Designing a New Tradition Loïs Mailou Jones and the Aesthetics of Blackness
(Penn State University Press, 2020)
In 1938, Loïs Mailou Jones wrote in her diary, at the tail end of a sabbatical year spent painting in Paris, “They’re going to discriminate against me when I get back. They’re not going to show my paintings. I need to believe in myself. I need to believe that I am a great artist, or I won’t survive when I go back. I need to know it’s going to be rough.” She was mentally preparing to return to Washington, DC and her teaching position at Howard University. Jones was prolific in Paris, painting 40 canvases within nine months (including one of her best-known works, Les Fétiches ). She did exhibit some of these when she returned home, but her fears were foretelling—things were indeed rough and she was never represented by a gallery, plus only a few DC venues showed Black artists and welcomed Black visitors. The sparse scholarship on Jones has added insult to this injury by leaving her in the margins.

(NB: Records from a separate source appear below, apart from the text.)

Within r2SCAN+rVV10, orthorhombic La2Ni2Se5 (Pnma) is found to have an E_f of -1.40 eV atom⁻¹. Within r2SCAN+DMFT at 600 K with a fixed double counting, paramagnetic, orthorhombic ZrTi3N4 (Cmmm) is found to have a DMFT gap in the paramagnetic phase of 0.0 eV, a mass enhancement m*/m from DFT+DMFT of 1.19, a γ per formula unit (DMFT) of 9.0 mJ/(mol K²), a largest equal-time local moment along one axis in DMFT of 1.45 Bohr magnetons and a DMFT long-time local moment along one axis in the paramagnetic state, maximum over sites of 0.10 Bohr magnetons. trigonal HfNiAs2 (P-3m1) was studied in r2SCAN+rVV10, where its density ρ equals 9.70 g/cm^3, its formation energy with respect to competing phases equals 47 meV atom⁻¹, its E_coh equals 5.15 eV atom⁻¹ and its electronic DOS g(EF) equals 0.51 per eV per atom. a rhombohedral Ta6Ni7Sn7(10-11) slab (R3) (spin-unpolarized) was studied in DFT-r2SCAN, where its surface energy per unit area equals 1.85 J/m2. CoThCl6 (P-31c) was studied in r2SCAN+U+rVV10, where its density ρ equals 3.81 g/cm^3 and its formation energy with respect to competing phases equals 84 meV atom⁻¹. triclinic SnRu2Se4 (P1) was studied in r2SCAN+rVV10, where its density ρ equals 7.83 g/cm^3, its formation energy with respect to competing phases equals 64 meV atom⁻¹, its E_coh equals 4.39 eV atom⁻¹ and its electronic DOS g(EF) equals 0.08 per eV per atom. Within a test of r2SCAN's magnetic order (no splitting calculated), cubic SrCu6O8 (Fm-3m) is found to have a HSE06 mean altermagnetic band splitting of 0.000 eV. trigonal AlCr7O12 (P3) was studied in r2SCAN+U, where its volume equals 9.6 Å³ per atom. Within r2SCAN+U+rVV10, K4LiFe3Cl14 (C2/m) is found to have a calculated band-gap energy of 1.15 eV. Within DFT-r2SCAN, monoclinic In2WN4 (P21/c) is found to have a net magnetic moment μ of 0.00 Bohr magnetons per atom. Li6MgSe4 (P-42m) was studied in DFT-r2SCAN, where its net magnetic moment μ equals 0.00 Bohr magnetons per atom. orthorhombic AlHTe (P212121) was studied in r2SCAN+rVV10, where its net magnetic moment μ equals 0.00 Bohr magnetons per atom. GdNbSiN4 (P21/c) was studied in r2SCAN+rVV10, where its calculated band-gap energy equals 1.70 eV. tetragonal Co2ZrO4 (I41/a) was studied in DFT-r2SCAN, where its largest local moment equals 2.39 Bohr magnetons, its saturation magnetization equals 0.00 T and its ferromagnetic stabilization energy relative to the lowest competing magnetic order equals -52 meV per magnetic atom. monoclinic ZrAg4As3 (Pm) was studied in r2SCAN+rVV10, where its density ρ equals 8.43 g/cm^3, its formation energy with respect to competing phases equals 54 meV atom⁻¹, its E_coh equals 3.80 eV atom⁻¹ and its electronic DOS g(EF) equals 0.22 per eV per atom. Within r2SCAN, harmonic, tetragonal Sc7Pd3H8 (P4/mmm) (element: H) is found to have a min. optical phonon freq. at Γ (DFT-r2SCAN, neg. if imag.) of 56 cm^-1, an ω_max(Γ) (r2SCAN, no LO-TO splitting) of 1251 cm^-1, a lowest r2SCAN vibrational frequency among modes that double the unit cell (negative for an imaginary mode) of 28 cm^-1, a frequency of the most unstable phonon mode from r2SCAN (negative, or 0 if all modes are stable) of 0 cm^-1, a highest frequency in the r²SCAN phonon dispersion of 1300 cm^-1 and an average phonon frequency ⟨ω⟩ calculated with r2SCAN of 596 cm^-1. Within r2SCAN+U, hexagonal Fe3Rh7O15 (P63/mcm) is found to have a net magnetic moment μ of 0.20 Bohr magnetons per atom. monoclinic Cd3Pt(OH)6F2 (C2/m) was studied in DD-RSH-CAM with spin-orbit coupling, where its calculated bandgap difference (lowest direct − fundamental, DD-RSH-CAM) equals 0.00 eV. tetragonal Co3Cu5Be2 (P4/mmm) was studied in DFT-r2SCAN, where its net magnetic moment μ equals 0.01 Bohr magnetons per atom. hexagonal TmAl3C3 (P63/mmc) was studied in DFT-r2SCAN, where its volume equals 12.2 Å³ per atom. V3Mn5NiGa3 (I-4m2) was studied in DFT-r2SCAN, where its volume equals 13.5 Å³ per atom. Within DFT-r2SCAN, orthorhombic Rh3Sn (Pmmn) is found to have a volume of 15.1 Å³ per atom. triclinic Cu5Te2F (P-1) was studied in r2SCAN+rVV10, where its density ρ equals 7.13 g/cm^3, its formation energy with respect to competing phases equals 98 meV atom⁻¹, its E_coh equals 3.62 eV atom⁻¹ and its electronic DOS g(EF) equals 0.17 per eV per atom. Within DFT-r2SCAN, orthorhombic NiPdAu (Cmcm) is found to have a largest local moment of 1.02 Bohr magnetons and a magnitude of the spin polarisation of the Fermi-level density of states of 58 %. orthorhombic Cr3Fe3Ge2C (Amm2) was studied in DFT-r2SCAN, where its volume equals 11.9 Å³ per atom. tetragonal AgCuCdGeSe4 (I-4) was studied in the RPA on formation and cohesion (on r2SCAN's orbitals), where its cohesive energy in the random-phase approximation equals 2.93 eV atom⁻¹ and its ΔEf^RPA equals -0.39 eV atom⁻¹. hexagonal Be3WMo2N6 (P63cm) was studied in DFT-HSE06, where its calculated minimum direct band gap equals 1.58 eV. Within r2SCAN+rVV10, trigonal SnMo3SiN5 (P-3) is found to have an E_f of -0.69 eV atom⁻¹. tetragonal antimony phosphate (P4/nmm) was studied in r2SCAN+rVV10, where its density ρ equals 4.32 g/cm^3, its formation energy with respect to competing phases equals 134 meV atom⁻¹ and its E_coh equals 4.89 eV atom⁻¹. Measurements on SbPO4 (P21/m) find a density of 4.45 g/cm³ (X-ray density). monoclinic ZnNi2ZrO5 (Cm) was studied in the learned potential PET-OMATPES, at its own relaxed structure and not DFT's, where its volume after relaxation with a machine learning potential equals 10.85 Å³ per atom, its formation energy from a machine learning potential at its own optimized geometries equals -1.960 eV atom⁻¹ and its ML-potential decomposition energy (negative if stable, all structures relaxed with the same potential) equals 131 meV atom⁻¹. Within r2SCAN+rVV10, In2SnO2 (I4/mmm) is found to have a calculated band-gap energy of 0.00 eV. Within DFT-r2SCAN, CaLaCo2Ni6B2 (Cmmm) is found to have a largest local moment of 1.81 Bohr magnetons, a saturation magnetization of 0.00 T, a magnitude of the spin polarisation of the Fermi-level density of states of 0.00 % and a ferromagnetic stabilization energy relative to the lowest competing magnetic order of -60 meV per magnetic atom.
- sodium tetrafluoroantimonate(III) (R3̄m, no. 166): PBE bulk modulus 49 GPa
- Ga₃N₂As (P3m1, no. 156): LDA theoretical band gap 0.00 eV
- ordered Ge₀.₁₂₅Si₀.₈₇₅C (P3m1, no. 156), +1% [0001] uniaxial strain: PBEsol hole mass (harmonic mean over directions) 0.611 m_e, energy relative to the unstrained cell 1.665 meV/atom, uniaxial stress, positive in tension 5.122 GPa
- niobium oxide phosphate (C2/c, no. 15): LAK mean electron mass 0.94 m_e
- Rb₂MnV₂O₈ (P4bm, no. 100): PBE+U lattice constant a 8.984 Å, lattice constant c 5.804 Å
- Ti₃Co₃GeSi₂ (P6̄, no. 174), +1.2% [11̄00] uniaxial strain: PBEsol density of states within about 0.2 eV of the Fermi level 0.788 states/eV per atom
- Ca₂NbPbO₆ (P4/mmm, no. 123): MACE-MPA-0 (machine-learned potential) (remark: without LO-TO splitting) top optical phonon 675 cm-1
- LaYNb2O8 (P2), -0.75% biaxial strain in the (100) plane: r2SCAN hole mass (harmonic mean over directions) 1.923 m_e, energy relative to the unstrained cell 1.339 meV/atom, mean in-plane stress, positive in tension -1.930 GPa
- ordered Zr₀.₂₅Ti₀.₇₅Si (P2₁/m, no. 11), +2.25% [010] uniaxial strain: r2SCAN lattice constant a 6.587 Å, lattice constant b 3.759 Å, lattice constant c 10.14 Å, density 4.592 g/cm³, mean distance to the nearest neighbour 2.520 Å, shortest distance from Zr to its first shell of neighbours 2.647 Å
- CoCu (Pm-3m): PBEsol volume 10.9 Å³/atom
- SnGeS2 (Pmc21): rev-vdW-DF2 mean electron mass 0.31 m_e
- CsMnBi (P4/nmm, no. 129), in the unit cell of RbMnBi: HSE06 net moment 0.00 μB/atom
- L12-ordered Cu₃Ag, (001) in-plane biaxial strain of -1%: TPSS volume 12.8 Å³/atom
- Sr₂SnTiO₆ (I4/m, no. 87): PBEsol energy of formation -2.78 eV/atom
- BaAl₂TiO₆ (Imm2, no. 44): PBE energy of formation -2.75 eV/atom
- HfZr₂SiO₈ (I4̄, no. 82), at a pressure of 5 GPa: PBE change in volume -2.249 %
- gamma-trisilicon tetranitride: PBEsol static permittivity 12.4; vs experimental value: Si3N4 (amorphous): static permittivity 7.5
- wurtzite zinc(II) selenide (P6₃mc, no. 186), (0001) in-plane biaxial strain of +1%: HSE06@PBE theoretical smallest direct gap 2.408 eV; vs experimental value: unstrained ZnSe (wurtzite, P63mc): band gap 2.83 eV
- NaBaTiBiO₆ (F4̄3m, no. 216): HSE06 theoretical smallest direct gap 1.976 eV
- L10 iron platinum (P4/mmm, no. 123), (001) in-plane biaxial strain of +1%: LDA (VWN) density of states within about 0.2 eV of the Fermi level 0.701 states/eV per atom, mean Fermi velocity 4.790 10⁵ m/s, spin polarisation near the Fermi level -33.35 %, largest spin moment on one atom 2.847 μB; vs experimental value: FePt (P4/mmm): ordered moment 2.8 μB (for Fe, by neutron diffraction, on a bulk sample)
- B2 CoFe (Pm-3m), -1% uniaxial strain along [110]: RPBE density of states within about 0.2 eV of the Fermi level 0.602 states/eV per atom, mean Fermi velocity 3.893 10⁵ m/s, spin polarisation near the Fermi level -50.30 %, largest spin moment on one atom 2.883 μB, energy relative to the unstrained cell 0.622 meV/atom, uniaxial stress, positive in tension -2.107 GPa; vs experimental value: unstrained CoFe (Pm-3m): ordered moment 2.9 μB (for Fe, ordered alloy, neutron diffraction and magnetometer)
- WZ indium(III) phosphide: CHGNet 0.3.0 (machine-learned potential) volume 26.4 Å³/atom; vs experimental value: InP (F-43m): volume 25.03 Å³/atom (diffraction)
- ordered NiGe₀.₅Si₀.₅ (Pmn2₁, no. 31): PBEsol (remark: doubtful) density of states within about 0.2 eV of the Fermi level 0.317 states/eV per atom
- ordered Mg₀.₅Zn₀.₅O (Cmmm, no. 65), Cmmm starting geometry, form 1: PBE theoretical band gap 2.15 eV; vs experimental value: Mg0.5Zn0.5O (alloy): band gap 4.5 eV (film)
- ordered AlSb₀.₅As₀.₅ (P3m1, no. 156): PBE elastic constant C33 121.3 GPa, elastic constant C44 26.43 GPa, Poisson's ratio (Hill average) 0.259, Vickers hardness (empirical estimate) 4.884 GPa, longitudinal speed of sound in a polycrystal 5.057 km/s, transverse speed of sound in a polycrystal 2.882 km/s
- RuFe₂Ni (P4/mmm, no. 123): LDA density of states within about 0.2 eV of the Fermi level 1.850 states/eV per atom, spin polarisation near the Fermi level -26.32 %, largest spin moment on one atom 2.419 μB
- TiO2 (P42/mnm), on the lattice of SnO2: GW (G0W0@PBE) theoretical band gap 2.56 eV; vs experimental value: unstrained TiO2 (rutile, P42/mnm): band gap 3.0 eV
- IrAsS (Pmn21): BLYP mean electron mass 0.52 m_e
- MnAuNiIn (F4̄3m, no. 216), +2.25% shear deformation between [110] and [001]: PBEsol net moment 1.00 μB/atom
- ordered Ga₀.₇₅Al₀.₂₅Sb (Amm2, no. 38), +2% [010] uniaxial strain: PET-MAD-S 1.6 (machine-learned potential) volume 29.4 Å³/atom
- Na₃ScI₆ (Fm3̄m, no. 225), at a pressure of 6 GPa: PBEsol theoretical band gap 1.87 eV
- ordered W₀.₅Mo₀.₅ (Cmmm, no. 65), +1.5% [001] uniaxial strain, lateral dimensions fixed: PBEsol (remark: without LO-TO splitting) top optical phonon 239 cm-1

A recently released book by art historian Rebecca VanDiver, Designing a New Tradition: Loïs Mailou Jones and the Aesthetics of Blackness, is the second monograph on Jones, the first being published over 25 years ago. “While Jones was in the middle of the black intellectual scene, she remains on the periphery,” writes VanDiver. “While her work is documented archivally, it remains unstudied. Jones is, on the one hand, ‘in’ but, on the other, still ‘out.’” Because she never permanently lived in New York, Jones hasn’t been included in studies of the Harlem Renaissance. With a career spanning the 1920s through 1990s, Jones kept circling in and around the American art capital—she grew up in Boston and began her teaching career in North Carolina, before ending up at Howard where she taught for almost 50 years. Overseas travel took her to Paris, Haiti, and 11 countries on the African continent. Always on the outskirts of New York, Jones has been overlooked as holding any kind of vanguard position.
VanDiver fleshes out the details of Jones’s biography, using the artist’s meticulous records kept at Howard University and interviews with former students such as artists David Driskell and Akili Ron Anderson. And she reinterprets Jones’s work, arguing that she nimbly laced together American, African American, African, and European artistic traditions—in order to fashion a brand new one. “What would the history of African American art look like if we considered those who are in the middle rather than just the avant-garde or naïve?” VanDiver asks.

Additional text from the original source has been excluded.